Text excerpt -
Logic Study Note: propositional & FOL

The study note of Stanford CS221 course and some thoughts

Published in

Towards NeSy

9 min readSep 2, 2022

Introduction

The point of logic, from an AI perspective, is to be able to represent and reason with knowledge in the world. Given the progress of large neural network models in the recent decade, we are able to teach models to generate pictures based on vague instructions/write articles with a given prompt/or recognize an object, but these achievements, though groundbreaking, are not trustworthy. We need now more than ever to know an explainable and deterministic answer (YES/NO/NOT SURE) to massively deploy AI safely for the better productivity of the human race.

This is where logic kicks in and completes the puzzle of AI applications (in my opinion, and some influential researchers consider that logic has a fundamental impact on future AI advances). This blog borrows heavily from PPT used for Stanford CS221 course instructed by Percy Liang, check out the public video lectures here.

Logic as philosophical logic has a long history. Overall, only a small fraction of the discussion and study in that perspective has inspired logic in AI on a very high level (instead of detailed implementation), like, as described in Kant and AI, repurposing Kant’s a priori psychology as the architectural blue print for a machine learning system. Other than that, since researchers in the AI community emphasize more the theoretical analysis of algorithms and application-driven theories, we can focus merely on modeling knowledge using logical formulas and inference rules.

The discussion of this post is restricted to propositional logic and first-order logic only.

Ingredients of a Logic (for propositional logic)

Logic has its own language. As opposed to natural language (informal), it’s formal and thus reduces ambiguity.

Syntax

A set of valid formulas to define what are the grammatical expressions in this language.

Propositional symbols, like (A, B, C, …), are the smallest unit used in the logic paradigm. You can also use a word as a symbol such as RAIN to represent whether it is raining currently. Together with the logical connectives, they are by definition the only legal symbols. You can define any symbols for your own logic, such as 荆 (my surname) to replace ^ as the conjunction. Without semantics, symbols cannot be interpreted in natural language and thus means nothing.

Work order 1 -
According to the logic study note, what are the smallest units used in the logic paradigm?
Work order 2 -
Please explain, in one or two sentences, why the logic study note says that researchers "can focus merely on modeling knowledge using logical formulas and inference rules".

Data block -
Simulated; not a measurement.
{"formula": "Pd6AlTe", "space_group": "P4/mmm", "property": "orbital make-up of the electronic states", "method": {"name": "r²SCAN, with Löwdin's projections of the states", "program": "our DFT code", "known_error": "In our tests on 61 crystals, our DFT code and VASP agreed within 0.05 eV on a centre and 1 point on a share nine times in ten, but another choice of orbitals often changes a share by 10 to 60% of itself, and typically moves a centre by 0.1 eV, or by 0.3 for an early metal's d and 0.7 for a metal's p."}, "notes": ["Our DFT code projects the states on free atoms' orbitals, made orthogonal by Löwdin's method, and our own script averages over energy, so counts and shares are approximate.", "A shell's centre is the mean energy of the middle 80% of its filled states, over all its element's atoms, and its marks are the means around their 10% and 90% points. Its count includes its share of the bonds, so a formally empty shell has one too.", "Energies are from the Fermi level, and states are counted down to −12 eV, or −17 for Al 3p, Te 5s and Te 5p. A shell may have gaps between its marks, so its centre is a mean and needn't be a level. Weight in a distant band can pull a mark far out, and the centre too.", "Densities of states are of both spins, and are converged to about 5%, except beside narrow peaks and in dips. Those at the Fermi level are averaged over about 0.1 eV, so beside a steep edge they take in its tail.", "The rest of the states lies in shells that aren't named, such as most elements' outer s, or in no orbital, as between the atoms. Most metals' empty p shells aren't projected on, so their neighbours' counts and shares take in part of that weight.", "These states are calculated without spin–orbit coupling, which would split Te 5p."], "structure": {"cell": {"a": 3.964, "c": 7.945}, "sites": [["Pd", "1a", 0, 0, 0], ["Pd", "1b", 0, 0, 0.5], ["Pd", "4i", 0, 0.5, 0.2354], ["Al", "1c", 0.5, 0.5, 0], ["Te", "1d", 0.5, 0.5, 0.5]], "relaxed_in": "r²SCAN", "starting_structure": "a calculated one from the Alexandria database"}, "values": {"filled_shells": {"Pd 4d": {"electrons_per_atom": 9.3, "centre_eV": -2.86, "lower_mark_eV": -4.9, "upper_mark_eV": -1.0}, "Al 3p": {"electrons_per_atom": 1.9, "centre_eV": -4.08, "lower_mark_eV": -6.1, "upper_mark_eV": -1.8}, "Te 5s": {"electrons_per_atom": 1.8, "centre_eV": -12.43, "lower_mark_eV": -13.7, "upper_mark_eV": -3.2}, "Te 5p": {"electrons_per_atom": 3.8, "centre_eV": -5.38, "lower_mark_eV": -7.1, "upper_mark_eV": -1.3}}, "states_at_the_fermi_level_per_eV_per_atom": 0.46, "mean_states_per_eV_per_atom_in_ranges_from_the_fermi_level": {"−1.5 to 0 eV": 0.98, "−0.3 to 0 eV": 0.63, "0 to 0.3 eV": 0.47, "0 to 1.5 eV": 0.39}, "shares_at_the_fermi_level_percent": {"Pd 4d": 64, "Te 5p": 23, "Al 3p": 2, "Te 5s": 1, "the rest": 9}, "states_at_the_fermi_level_per_eV_per_atom_of_its_element": {"Pd 4d": 0.39, "Al 3p": 0.082, "Te 5s": 0.046, "Te 5p": 0.85}}, "ground_state": {"method": "r²SCAN", "program": "our DFT code", "energy_above_hull_meV_per_atom": 64, "magnetic_order": "none"}, "notes_on_the_results": {"notes": ["Within 1.5 eV of the Fermi level the density of states, per eV and atom and averaged over about 0.1 eV, is highest (2.07) at −1.45 eV. It stays above half of that from −2.63 to −1.18 eV, which reaches beyond those 1.5 eV. Within 1.5 eV of the Fermi level it is lowest (0.27) at +0.95 eV."]}, "run_times": {"this_property": ["Our DFT code, r²SCAN single point with density of states (8 atoms, 405 k-points, 2,601-point k-mesh for the density of states): 13 s on 16 vCPUs (AMD EPYC)."]}}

Task result 1 -
Propositional symbols, like (A, B, C, …).

Task result 2 -
Only a small fraction of the discussion and study in philosophical logic has inspired logic in AI, and on a very high level instead of in detailed implementation. Other than that, researchers in the AI community put more emphasis on the theoretical analysis of algorithms and application-driven theories.